Democrat Bennet emerged as the decisive victor in the primary for his seat. The former businessman was the White House's favored candidate even though he was appointed to the Senate and had never seen his name on an election ballot before Tuesday night.
Clinton, who knows Romanoff personally, did not actively campaign in Colorado but recorded a last-minute robo-call for Romanoff.
Republicans are likely to target Obama's endorsement for Bennet in the November elections, as well as his votes for the $787 billion stimulus package and the controversial health care bill.
"I think we're going to unify the Democrats because we've got a positive message," Bennet said on "Good Morning America" today. "The Republican talking points are just not going to get us where we need to be."
But Bennet wouldn't say if he would continue to seek Obama's support in the coming months, saying his campaign will "have to give it some thought."
"We'll obviously have to do what's right for the campaign. ... We appreciate his help," he said. "We'll see what happens between now and November."
On the Republican side in Colorado, Ken Buck, a county attorney, defeated Jane Norton, the former lieutenant governor.
Buck had the nod of strict conservative Sen. Jim DeMint, R-S.C., and Norton had gotten praise but no endorsement from Palin. Norton also campaigned with Sen. John McCain, R-Ariz., the 2008 Republican presidential nominee.
Buck, a Tea Party favorite, is seen by some as a gaffe-prone sound-bite machine. He was blasted by his critics for saying that people should vote for him because, "I do not wear high heels."
"It's not easy to love a candidate that has a cowboy boot in his mouth," Buck joked at the time.
How Buck fares in November will present a test for the Tea Party supporters, which helped build Buck's grassroots momentum.
In the Colorado governor's race, the real tests will come in November. Former Republican Rep. Tom Tancredo, a firebrand in the anti-illegal immigration movement, left his party to join the small-time American Constitution Party.
Should he stay in the race, his presence could give aid to Democrats, especially with the deeply flawed Republican candidate Scott McInnis, who has been accused of plagiarism, also running.
Connecticut: Linda McMahon Gets GOP Senate Nod
In the race for the Republican Senate nomination in Connecticut, McMahon, who spent nearly $25 million of her own money on the primary, was well ahead of former Rep. Rob Simmons and Peter Schiff.
McMahon's decisive win came despite efforts by Simmons and Democrats to exploit her time as a WWE executive. They circulated clips of her in the wrestling ring and taking part in wrestling storylines that didn't sit well with women's groups or the family-values set.
McMahon today defended WWE's record and its programming that has increasingly gotten more risque and violent in recent years.
"It is an industry that's evolved and it will continue to evolve," McMahon said on GMA, adding that with any company when one looks back, "there were things that I would've done differently.
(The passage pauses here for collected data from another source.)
Simulation summary

We ran binary-encounter-Bethe (BEB) theory on Hartree-Fock orbitals with an ωB97M-V threshold on gaseous Mo(EtCp)(CO)2(NO) (name: dicarbonyl(ethylcyclopentadienyl)(nitrosyl)molybdenum) (remark: not checked against measurements; its ionization threshold is unsure; Hartree-Fock's electronic state may differ from DFT's) and found that its total electron impact ionisation cross-section at 50 eV is 25.8 Å², its total electron impact ionisation cross-section at 70 eV is 28.0 Å², its total electron impact ionisation cross-section at 100 eV is 27.8 Å², its total electron impact ionisation cross-section at 200 eV is 22.8 Å², its total electron impact ionisation cross-section at 500 eV is 13.7 Å² and its total electron impact ionisation cross-section at 1000 eV is 8.40 Å².
When gaseous ZrCl2(OEt) (name: dichloro(ethoxo)zirconium) is calculated with binary-encounter-Bethe (BEB) theory on Hartree-Fock orbitals with an ωB97M-V threshold (remark: not checked against measurements; Hartree-Fock's electronic state may differ from DFT's), the total electron impact ionisation cross-section at 50 eV is 15.8 Å², the total electron impact ionisation cross-section at 70 eV is 16.8 Å², the total electron impact ionisation cross-section at 100 eV is 16.4 Å², the total electron impact ionisation cross-section at 200 eV is 13.1 Å², the total electron impact ionisation cross-section at 500 eV is 7.69 Å² and the total electron impact ionisation cross-section at 1000 eV is 4.66 Å².
When gaseous Rh(CO)(N2) (name: carbonyl(dinitrogen)rhodium) is calculated with binary-encounter-Bethe (BEB) theory on Hartree-Fock orbitals with an ωB97M-V threshold (remark: not checked against measurements; Hartree-Fock's electronic state may differ from DFT's), the total electron impact ionisation cross-section at 50 eV is 9.80 Å², the total electron impact ionisation cross-section at 70 eV is 10.7 Å², the total electron impact ionisation cross-section at 100 eV is 10.8 Å², the total electron impact ionisation cross-section at 200 eV is 9.16 Å², the total electron impact ionisation cross-section at 500 eV is 5.69 Å² and the total electron impact ionisation cross-section at 1000 eV is 3.53 Å².
When gaseous Mo(C6H6)2 (name: bis(benzene)molybdenum) is calculated with binary-encounter-Bethe (BEB) theory on Hartree-Fock orbitals with an ωB97M-V threshold (remark: not checked against measurements; Hartree-Fock's electronic state may differ from DFT's), the total electron impact ionisation cross-section at 50 eV is 34.6 Å², the total electron impact ionisation cross-section at 70 eV is 35.7 Å², the total electron impact ionisation cross-section at 100 eV is 34.1 Å², the total electron impact ionisation cross-section at 200 eV is 26.5 Å², the total electron impact ionisation cross-section at 500 eV is 15.3 Å² and the total electron impact ionisation cross-section at 1000 eV is 9.23 Å².
When gaseous SiH (name: silylidyne radical) is calculated with binary-encounter-Bethe (BEB) theory on Hartree-Fock orbitals with an ωB97M-V threshold (remark: not checked against measurements), the total electron impact ionisation cross-section at 50 eV is 4.99 Å², the total electron impact ionisation cross-section at 70 eV is 4.72 Å², the total electron impact ionisation cross-section at 100 eV is 4.19 Å², the total electron impact ionisation cross-section at 200 eV is 2.92 Å², the total electron impact ionisation cross-section at 500 eV is 1.55 Å² and the total electron impact ionisation cross-section at 1000 eV is 0.902 Å².
We ran binary-encounter-Bethe (BEB) theory on Hartree-Fock orbitals with an ωB97M-V threshold on gaseous Al(C5Me5)Me2 (name: dimethyl(pentamethylcyclopentadienyl)aluminium) (remark: not checked against measurements) and found that its total electron impact ionisation cross-section at 50 eV is 30.9 Å², its total electron impact ionisation cross-section at 70 eV is 32.6 Å², its total electron impact ionisation cross-section at 100 eV is 31.5 Å², its total electron impact ionisation cross-section at 200 eV is 24.7 Å², its total electron impact ionisation cross-section at 500 eV is 14.3 Å² and its total electron impact ionisation cross-section at 1000 eV is 8.65 Å².
When gaseous HfI3 (name: hafnium triiodide) is calculated with binary-encounter-Bethe (BEB) theory on Hartree-Fock orbitals with an ωB97M-V threshold (remark: not checked against measurements; Hartree-Fock's electronic state may differ from DFT's), the total electron impact ionisation cross-section at 50 eV is 19.5 Å², the total electron impact ionisation cross-section at 70 eV is 19.1 Å², the total electron impact ionisation cross-section at 100 eV is 17.5 Å², the total electron impact ionisation cross-section at 200 eV is 12.8 Å², the total electron impact ionisation cross-section at 500 eV is 7.04 Å² and the total electron impact ionisation cross-section at 1000 eV is 4.16 Å².
We ran binary-encounter-Bethe (BEB) theory on Hartree-Fock orbitals with an ωB97M-V threshold on gaseous Y(OH) (name: hydroxoyttrium) (remark: not checked against measurements; Hartree-Fock's electronic state may differ from DFT's) and found that its total electron impact ionisation cross-section at 50 eV is 7.88 Å², its total electron impact ionisation cross-section at 70 eV is 7.65 Å², its total electron impact ionisation cross-section at 100 eV is 7.05 Å², its total electron impact ionisation cross-section at 200 eV is 5.33 Å², its total electron impact ionisation cross-section at 500 eV is 3.07 Å² and its total electron impact ionisation cross-section at 1000 eV is 1.85 Å².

What is important is, I think, where we are today and where we will be tomorrow."
In recent weeks, women's groups condemned some video clips of McMahon and her husband doing their day job at WWE, talking smack and getting smacked by her daughter. Connecticut Democrats compiled the most interesting videos in a playlist distributed widely.
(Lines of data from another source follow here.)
Calculated properties

KSmSe2 in R-3m | r2SCAN+rVV10 shifted to the HSE06 gap (remark: 4f levels left out) | onset of direct absorption at 1 per μm 3.37 eV | theoretical onset above band gap 0.73 eV | onset of direct absorption at 10 per μm 3.48 eV | direct absorption at 589 nm 0.00 per μm | efficiency of an ideal solar cell 0.5 μm thick by direct absorption 1.4 %
Li2Cd3(SeO3)4 in P-1 | r2SCAN shifted to the HSE06 gap | onset of direct absorption at 1 per μm 5.25 eV | theoretical onset above band gap 0.21 eV | onset of direct absorption at 10 per μm 5.73 eV | direct absorption at 589 nm 0.00 per μm | efficiency of an ideal solar cell 0.5 μm thick by direct absorption 0.0 %
rubidium scandium double tungstate in P-3m1 | r2SCAN shifted to the HSE06 gap | onset of direct absorption at 1 per μm 5.90 eV | theoretical onset above band gap 0.14 eV | onset of direct absorption at 10 per μm 6.16 eV | direct absorption at 589 nm 0.00 per μm | efficiency of an ideal solar cell 0.5 μm thick by direct absorption 0.0 %
LaHgO2Cl in P21/m | r2SCAN shifted to the HSE06 gap | onset of direct absorption at 1 per μm 4.65 eV | theoretical onset above band gap 0.41 eV | onset of direct absorption at 10 per μm 5.44 eV | direct absorption at 589 nm 0.00 per μm | efficiency of an ideal solar cell 0.5 μm thick by direct absorption 0.0 %
cesium monouranate in I4/mmm | r2SCAN shifted to the HSE06 gap + spin-orbit coupling | onset of direct absorption at 1 per μm 3.82 eV | theoretical onset above band gap 0.68 eV | onset of direct absorption at 10 per μm 4.40 eV | direct absorption at 589 nm 0.00 per μm | efficiency of an ideal solar cell 0.5 μm thick by direct absorption 0.4 %
Y2ZnPdO6 in P21/c | r2SCAN shifted to the HSE06 gap | onset of direct absorption at 1 per μm 3.40 eV | theoretical onset above band gap 0.30 eV | onset of direct absorption at 10 per μm 3.63 eV | direct absorption at 589 nm 0.00 per μm | efficiency of an ideal solar cell 0.5 μm thick by direct absorption 1.9 %
CuCo2(PO4)2 in P-1 | r2SCAN+U shifted to the HSE06 gap | onset of direct absorption at 1 per μm 3.69 eV | theoretical onset above band gap 0.30 eV | onset of direct absorption at 10 per μm 4.09 eV | direct absorption at 589 nm 0.00 per μm | efficiency of an ideal solar cell 0.5 μm thick by direct absorption 0.7 %
HgCo(CO3)2 in R-3 | r2SCAN+U shifted to the HSE06 gap | onset of direct absorption at 1 per μm 4.04 eV | theoretical onset above band gap 0.87 eV | onset of direct absorption at 10 per μm 4.66 eV | direct absorption at 589 nm 0.00 per μm | efficiency of an ideal solar cell 0.5 μm thick by direct absorption 0.1 %
Ga2GeBr8 in C2/m | r2SCAN+rVV10 shifted to the HSE06 gap | onset of direct absorption at 1 per μm 3.92 eV | theoretical onset above band gap 0.33 eV | onset of direct absorption at 10 per μm 4.06 eV | direct absorption at 589 nm 0.00 per μm | efficiency of an ideal solar cell 0.5 μm thick by direct absorption 0.1 %
C8H9N3 in P21/c | r2SCAN+rVV10 shifted to the HSE06 gap | onset of direct absorption at 1 per μm 3.82 eV | theoretical onset above band gap 0.01 eV | onset of direct absorption at 10 per μm 3.85 eV | direct absorption at 589 nm 0.00 per μm | efficiency of an ideal solar cell 0.5 μm thick by direct absorption 0.2 %
MgSn2O5 in Cmcm | r2SCAN shifted to the HSE06 gap | onset of direct absorption at 1 per μm 4.32 eV | theoretical onset above band gap 0.72 eV | onset of direct absorption at 10 per μm 4.87 eV | direct absorption at 589 nm 0.00 per μm | efficiency of an ideal solar cell 0.5 μm thick by direct absorption 0.1 %
Pb2YTaO6 in C2/m | r2SCAN shifted to the HSE06 gap + spin-orbit coupling | onset of direct absorption at 1 per μm 3.03 eV | theoretical onset above band gap 0.27 eV | onset of direct absorption at 10 per μm 4.00 eV | direct absorption at 589 nm 0.00 per μm | efficiency of an ideal solar cell 0.5 μm thick by direct absorption 3.9 %
Na2LiCoF6 in I4/m | r2SCAN+U shifted to the HSE06 gap | onset of direct absorption at 1 per μm 5.39 eV | theoretical onset above band gap 0.12 eV | onset of direct absorption at 10 per μm 6.80 eV | direct absorption at 589 nm 0.00 per μm | efficiency of an ideal solar cell 0.5 μm thick by direct absorption 0.0 %
tavorite-type LiMg(SO4)F | r2SCAN shifted to the HSE06 gap | onset of direct absorption at 1 per μm 9.37 eV | theoretical onset above band gap 1.12 eV | onset of direct absorption at 10 per μm 10.10 eV | direct absorption at 589 nm 0.00 per μm | efficiency of an ideal solar cell 0.5 μm thick by direct absorption 0.0 %
RbNpVCl6 in P-31c | r2SCAN+U+rVV10 shifted to the HSE06 gap | onset of direct absorption at 1 per μm 4.42 eV | theoretical onset above band gap 0.65 eV | onset of direct absorption at 10 per μm 5.06 eV | direct absorption at 589 nm 0.00 per μm | efficiency of an ideal solar cell 0.5 μm thick by direct absorption 0.0 %
Tl2Fe(CO3)2 in C2/m | r2SCAN+U+rVV10 shifted to the HSE06 gap | onset of direct absorption at 1 per μm 3.25 eV | theoretical onset above band gap 0.28 eV | onset of direct absorption at 10 per μm 4.56 eV | direct absorption at 589 nm 0.00 per μm | efficiency of an ideal solar cell 0.5 μm thick by direct absorption 2.2 %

After her victory, McMahon tried to move beyond the controversy, saying her election in November would help children.
"This election is about jobs," she said in a prepared statement. "The American Dream is threatened, but Washington continues its reckless spending, massive debt and tax increases. Washington is suffocating small businesses and killing jobs. This is not only threatening our well-being, but also the well-being of our children and grandchildren."
Democrats tried to spin McMahon's failure to crack 50 percent as a failure, given the vast resources she poured into the campaign.
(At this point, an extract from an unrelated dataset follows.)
DFT results

Interstitial O in 4H-SiC (P63mc) (in its lowest form at each charge) was studied in DD-r2SCAN (remark: not checked against measurements), where its charge-state transition level (0/2-) referenced to the VBM equals 2.57 eV, its pressure coefficient of the (0/-2) charge transition level with respect to the valence band edge equals 1 meV/GPa and its pressure derivative of the (0/-2) level depth below the conduction-band minimum equals 2 meV/GPa. Within DD-r2SCAN, Ti on Hf's site next to interstitial H in monoclinic HfO2 (P21/c) (in its lowest form at each charge) (remark: the pair may not be bound; not checked against measurements) is found to have a charge-state transition level (0/2-) referenced to the VBM of 4.87 eV, a pressure coefficient of the (0/-2) charge transition level with respect to the valence band edge of 20 meV/GPa and a pressure derivative of the (0/-2) level depth below the conduction-band minimum of -12 meV/GPa. A niobium dopant on a zirconium site (NbZr) in Pb2ZrTiO6 (R3m, No. 160) was studied in r2SCAN with HSE06 band edges (remark: less sure for a partly filled d or f shell; the carriers may be the host's own; a charge may not be stable; the host's gap is unsure; this method missed its lab check), where its charge-state transition level (0/-) referenced to the VBM equals 3.36 eV and its charge-state transition level (0/-) under the CBM equals 0.52 eV. Within rev-vdW-DF2, substitutional S on the Sn site in freestanding 1T-SnS2 monolayer (remark: one charge is never the lowest in HSE06 (negative U); such values missed their lab check) is found to have a charge-state transition level (2+/+) referenced to the VBM of 0.02 eV, a charge-state transition level (2+/+) under the CBM of 1.46 eV, a vacuum-referenced (+2/+1) charge transition level of -6.92 eV, a charge-state transition level (+/0) referenced to the VBM of -0.23 eV, a charge-state transition level (+/0) under the CBM of 1.72 eV and a vacuum-referenced (+1/0) charge transition level of -7.18 eV. Within HSE06, interstitial Co in h-BN (P63/mmc) (remark: a lower state may be missing; less sure for a partly filled d or f shell; the host's gap may be too narrow; this method missed its lab check) is found to have a charge-state transition level (+/0) referenced to the VBM of 4.31 eV, a charge-state transition level (+/0) under the CBM of 1.20 eV, a charge-state transition level (0/-) referenced to the VBM of 4.82 eV and a charge-state transition level (0/-) under the CBM of 0.69 eV. Within HSE06, free-standing 2H-phase WSe₂ monolayer with one Se atom replaced by N₂ (remark: the same atoms are lower as another defect; such values missed their lab check) is found to have a charge-state transition level (+/0) referenced to the VBM of 0.22 eV, a charge-state transition level (+/0) under the CBM of 1.85 eV and a vacuum-referenced (+1/0) charge transition level of -5.25 eV. A carbon interstitial defect (C_{i}) in zinc blende SiGe (atomically ordered alloy, net magnetization 1 μB/cell (q = +1), 0 μB/cell (q = 0)) was studied in HSE06, where its charge-state transition level (+/0) referenced to the VBM equals 0.26 eV and its charge-state transition level (+/0) under the CBM equals 0.83 eV. Within r²SCAN, an Sn atom dissolved interstitially in amorphous SiO2 (lowest-energy site per supercell, averaged over supercells) (remark: not checked against measurements; a learned potential made the glass) is found to have a charge-state transition level (2+/+) referenced to the VBM of 2.46 eV and a charge-state transition level (+/0) referenced to the VBM of 3.57 eV. Within r²SCAN, N on O's site in InGaZnO4 (P2/m) (with its cations ordered, on the O site with 2 Ga + 2 Zn neighbours at a mean 1.99 Å, net spin 2 μB at charge +3 and 1 μB at charge +2) (remark: one charge is never the lowest (negative U); the spin is unsure; this method missed its lab check) is found to have a charge-state transition level (3+/2+) referenced to the VBM of 0.14 eV and a charge-state transition level (3+/2+) under the CBM of 1.65 eV. hydrogen-doped phosphorene, hydrogen on the phosphorus site, free-standing monolayer was studied in r2SCAN+rVV10 (remark: the carrier is lower when delocalised; such values missed their lab check), where its charge-state transition level (0/-) referenced to the VBM equals 1.43 eV, its charge-state transition level (0/-) under the CBM equals -0.40 eV and its vacuum-referenced (0/-1) charge transition level equals -3.77 eV. Within HSE06, B on Ga's site next to interstitial F in wurtzite GaN (P63mc) (in its lowest form at each charge) (remark: not checked against measurements) is found to have a charge-state transition level (0/-) referenced to the VBM of 1.96 eV, a pressure coefficient of the (0/-1) charge transition level with respect to the valence band edge of 10 meV/GPa and a pressure derivative of the (0/-1) level depth below the conduction-band minimum of 28 meV/GPa. Within rev-vdW-DF2, O on an outer site of S in free-standing monolayer TiS3 (remark: an unsure charge correction; such values missed their lab check) is found to have a charge-state transition level (0/2-) referenced to the VBM of 0.96 eV, a charge-state transition level (0/2-) under the CBM of -0.66 eV and a vacuum-referenced (0/-2) charge transition level of -4.62 eV. An arsenic-on-indium antisite defect (AsIn) in CuAu-I ordered InGaAs2 (chemically ordered alloy, most stable configuration at every charge state) was studied in HSE06 (remark: not checked against measurements), where its charge-state transition level (2+/+) referenced to the VBM equals 0.39 eV, its pressure coefficient of the (+2/+1) charge transition level with respect to the valence band edge equals 6 meV/GPa and its pressure derivative of the (+2/+1) level depth below the conduction-band minimum equals 98 meV/GPa. Within HSE06, interstitial titanium within the layer of free-standing single-layer 2H-WS2 (remark: the same atoms are lower as another defect; such values missed their lab check) is found to have a charge-state transition level (+/0) referenced to the VBM of 0.35 eV, a charge-state transition level (+/0) under the CBM of 2.01 eV, a vacuum-referenced (+1/0) charge transition level of -5.76 eV, a charge-state transition level (0/-) referenced to the VBM of 1.75 eV, a charge-state transition level (0/-) under the CBM of 0.62 eV and a vacuum-referenced (0/-1) charge transition level of -4.37 eV. Within DD-RSH-CAM + a hydrogenic model with r2SCAN's band mass, boron at the zinc position in wurtzite ZnO (remark: the host's gap may be too wide; this method missed its lab check) is found to have a charge-state transition level (+/0) referenced to the VBM of 3.91 eV and a charge-state transition level (+/0) under the CBM of 0.03 eV. Within HSE06, substitutional nickel (NiC) in diamond (C) (ground-state configuration in each charge state) (remark: the spin is unsure) is found to have a charge-state transition level (0/-) referenced to the VBM of 2.59 eV, a pressure coefficient of the (0/-1) charge transition level with respect to the valence band edge of 5 meV/GPa and a pressure derivative of the (0/-1) level depth below the conduction-band minimum of 0 meV/GPa. Experiment gives C (diamond, Fd-3m) a defect level above the valence band of 3 eV (for Ni, substitutional Ni, 0/- transition (acceptor), photo-EPR).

Simmons, her closest rival, shuttered his campaign for more than a month before a last-ditch effort to revive it before primary day.
Democrats also made clear that the WWE theme will be front and center through November.
"Connecticut Republicans today nominated a corporate CEO of WWE, who, under her watch, violence was peddled to kids, steroid abuse was rampant, yet she made her millions," Sen. Bob Menendez, D-N.J., Democratic Senate Campaign Committee chairman, said after McMahon's victory.
McMahon dismissed Democrats' criticism.
"I think the Democrats are going to continue to do what they've been doing from the beginning and that is really attacking WWE," she said. "I'm going to continue to talk about the issues ... which is jobs, getting people back to work, the economy, because that's whats on their mind and that's what proven to be effective throughout my campaign so far."
McMahon's Democratic opponent in the fall will be Connecticut Attorney General Richard Blumenthal. Blumenthal was widely seen as the favorite and may still be, but his reputation has taken a beating since he overstated his war record on several occasions.
Elsewhere in Connecticut, Ned Lamont, the Democrat who edged Joe Lieberman out of the Democratic Party in the 2006 Senate primary, lost his bid for the Democratic governor's slot to Stamford Mayor Dan Malloy.
In another key gubernatorial primary, conservative State Rep. Tom Emmer easily won the GOP nomination in Minnesota. Four Democrats were vying to face him in the general election.